I can’t go back to that beach this year.
I can’t go back to that beach ever again.
The aftershocks of that earthquake kept rumbling all year, cost me everything; home, friends, possessions, dreams, hopes, desires, cravings…my future. They’re still rumbling now. The odd few things which have stood strong trying to defy the inevitable are slowly but surely crumbling away to nothing. I don’t know how to make the earthquake stop.
I wish I did.
I can’t think about how close I came to happiness without bursting into tears. Is this the curse of bipolar? That no matter how much work we do, how close we come to achieving our hopes, something in the brain just trips and causes everything to fall apart. Or is it just dumb fracking luck? I was a different person before the earthquake struck; I was happy, excited, passionate. I dreamt and hoped and believed. Sure, it was difficult to show this through the crippling pain of glandular fever, but I tried, oh I tried. It feels like I’ve never stopped trying, ever.
Maybe I was never meant to be happy.
Now, 365 days since those vicious flames licked at my flesh, 730 days since I sat with the knife wanting to end it, I’m left with nothing. The dust is settling to reveal only a collapsed heap of someone who nearly became. All those friendships I worked so hard to forge have become mere pixels on a Facebook screen who don’t even remember my name. All those hopes and dreams and passions I fought to hug and dance with are nothing but embers of dying light in a musky corner of my soul.
When I think back on that night, the dead mobile phone lying on the beach beside me, I wonder what would have happened if the battery had still been breathing. Would my words have been listened to? Would that have stopped the breakdown? Or was a complete mental collapse merely inevitable for someone who - should fate and others be believed - deserved nothing?
The phone I use now is alive, I keep it breathing, daren’t not to. I glance at it from time-to-time, occasionally hearing the haunting ‘beeps’ of times past or names shimmering on the LCD screen only in my minds eye.
I wish people could understand how devastating a breakdown is.
I wish people could understand how hard I was fighting.

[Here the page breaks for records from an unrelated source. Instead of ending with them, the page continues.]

Relaxed structures from a DFT study of the etch step *Hf + *OH + HF(g) + H2O(g) → *Hf-F + H2O(g) + H2O(g) (HF turning OH into H2O, with H2O as the proton's relay) on hydroxylated monoclinic HfO2(-111), with 2.3 terminal OH and 2.3 bridging OH per nm²

They can include metastable forms and reference structures, such as a clean host or a free molecule. Learned potentials proposed many of the starting structures, and made any amorphous part.

A slab (FH15Hf36O79), relaxed in r2SCAN+rVV10 with the first 45 atoms held:
131
Lattice="11.8704 0 0 -4.9449 11.0328 0 0 0 27.5" pbc="T T F"
H 5.751 0.775 6.004
H 0.148 4.439 6
H 6.411 8.122 6.001
O 6.536 0.742 6.556
O 0.933 4.409 6.553
O 7.196 8.091 6.554
H 7.313 2.317 6.789
H 1.708 5.995 6.787
H -3.897 9.674 6.787
O 7.827 3.063 7.194
O 2.221 6.74 7.193
O -3.384 10.418 7.194
O 10.59 0.437 7.717
O 4.985 4.115 7.717
O -0.62 7.793 7.717
O 4.18 0.523 7.891
O -1.425 4.201 7.891
O 4.84 7.878 7.891
O 1.743 1.992 8.309
Hf 9.5 2.307 8.263
O 8.008 5.67 8.308
Hf 3.895 5.984 8.263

I wish people could understand how hard I still am.


































March 19th, 2008 at 1:56 pm
Thank you Addy for sharing this. You’re honesty is so beautiful.
March 22nd, 2008 at 10:16 pm
I wish too Addy that people could understand what we have gone through and still going through. If they will just listen. Thank you for sharing this with us.
March 25th, 2008 at 1:13 pm
Unfortunately it continues to be the case that people suddenly become ‘deaf’ when faced with the topic of mental health in conversation. Maybe one day this will change. I will continue to hope, and my honesty will continue until it does - and beyond.